Now that I have my own daughter, there are definitely times I think, Why do I have a job? Sometimes I fantasize about staying home with Ramona all day, so that I don’t miss a thing in this amazing 2-year-old’s life. But I’m an artist; I love my job. And I work on projects that inspire me. I feel very, very lucky to be in the position where going to work means I’m feeding myself. As a mother, you have to make sure you do that, because that will nourish your child, too.
I am happy that Ramona has a real, strong, deep connection with me. But it’s difficult to keep this up when I’m making a movie and working 14 hours a day—managing both isn’t easy. So the best I can do is to try to figure it out on a project-by-project basis. Since Ramona was born, I’ve searched for scripts that justify being away from her all day. Although in the past I may have accepted roles that I found kind of interesting, now the role has to be amazing to be worth being away from my daughter. Lately, when I consider a role, I ask myself: Is this good for my child as well as good for me? Sometimes it’s not. And so what do you do? Do you do it anyway? It’s very difficult for me to say yes to a project if it’s not going to be a good experience for Ramona, too.

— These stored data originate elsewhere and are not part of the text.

Calculated properties

According to DFT-r2SCAN, Mg3V2O8 (space group Cmce) has a max. principal κL (600 K, BTE, r2SCAN) of 5.23 W/mK.
At the DFT-r2SCAN level, GaO₆Y₃ (space group Cmc2₁) shows a max. principal κL (600 K, BTE, r2SCAN) of 3.71 W/mK.
At the r²SCAN+rVV10 level, zinc-blende BeSe (temperature: 600) shows a max. principal κL (600 K, BTE, r2SCAN) of 53.83 W/mK, an isotope-pure κph at T = 600 K, averaged over directions (BTE, r2SCAN) of 77.56 W/mK, a relative weight of four-phonon processes in the scattering of heat-conducting phonons at 600 K (r2SCAN Boltzmann transport) of 23.7 %, a phonon MFP at 50% of cumulative κL at 600 K from the Boltzmann transport equation with r2SCAN of 68.9 nm, a lattice thermal conductivity along the a axis at 600 K from the Boltzmann transport equation with r2SCAN of 53.83 W/mK and a κph(600 K) parallel to b from the Peierls–Boltzmann equation at the r²SCAN level of 53.83 W/mK.
According to DFT-r2SCAN, O₄Y₂ (space group C2/m) has a max. principal κL (600 K, BTE, r2SCAN) of 8.55 W/mK.
According to DFT-r2SCAN, InS₆Sc₃ (space group C2) (temperature: 600) has a max. principal κL (600 K, BTE, r2SCAN) of 1.44 W/mK, an isotope-pure κph at T = 600 K, averaged over directions (BTE, r2SCAN) of 1.20 W/mK, a relative weight of four-phonon processes in the scattering of heat-conducting phonons at 600 K (r2SCAN Boltzmann transport) of 10.7 %, a phonon MFP at 50% of cumulative κL at 600 K from the Boltzmann transport equation with r2SCAN of 22.0 nm, a lattice thermal conductivity along the a axis at 600 K from the Boltzmann transport equation with r2SCAN of 1.18 W/mK and a κph(600 K) parallel to b from the Peierls–Boltzmann equation at the r²SCAN level of 0.99 W/mK.
At the DFT-r2SCAN level, Mg₃MoO₆ (space group R3) shows a max. principal κL (600 K, BTE, r2SCAN) of 3.57 W/mK.
At the DFT-r2SCAN level, LaO₄Y (space group Cm) shows a max. principal κL (600 K, BTE, r2SCAN) of 4.48 W/mK.
At the DFT-r2SCAN level, BaLa₂O₄ (space group Fd3̄m) shows a max. principal κL (600 K, BTE, r2SCAN) of 3.50 W/mK.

Simulation summary

In experiments on BiOBr (P4/nmm), the smallest direct gap is 3.0 eV (293 K, optical absorption) and the density is 8.11 g/cm³ (tetragonal). At the HSE06+D3 level, tetragonal bismuth oxybromide (#129) shows a calculated minimum vertical gap between the valence and conduction bands of 3.30 eV, a theoretical density of 8.45 g/cm3 and an E_compound − E_competing phases of -94 meV per atom. At the DFT (r2SCAN) level, the (121) surface of Dy2NiSi2 (Immm) shows a work function φ of 3.40 eV. According to DFT (r2SCAN), HfTi2 (#191) has a theoretical density of 7.93 g/cm3, an E_compound − E_competing phases of -17 meV per atom, a cohesive energy per atom of 5.26 eV per atom and a total DOS at the Fermi energy of 0.57 per eV per atom. At the DFT (r2SCAN) level, the (0001) facet of CsPd3Hg5 (#191) shows a work function φ of 2.40 eV.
{"compound": "Co4B2S6O25", "space_group": "P-1", "method": "r²SCAN+U", "electron density of states mass [m_e]": 19, "effective density of conduction states at 300 K [per cm³]": 2e+21, "distance to the next conduction band of its spin [eV]": 0.03, "distance to the conduction bottom of the other spin [eV]": 0.09, "hole mass [m_e]": 17, "hole density of states mass [m_e]": 9.1}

She’s in the phase of being very attached to me, and that makes me wonder all the more whether the inconsistency of my job is difficult for her. I think that if she were able to know, for example, that every day after breakfast I will leave for work, and every day after her nap I will be home from work, it would be a lot easier for her.
Instead, I’m here all the time, every day, for long stretches of time, and then I disappear completely for four days. That’s something that her dad [actor Peter Sarsgaard] and I struggle with.
I find that the older Ramona gets, the more comfortable she is when she’s in her own bed, when she has a more consistent schedule and when she sees the same people every day. To help her have more consistency, we started her in a preschool program. I’d say I spent all of last fall researching which schools I wanted to apply to for her. I put more energy into that than almost anything I can think of recently.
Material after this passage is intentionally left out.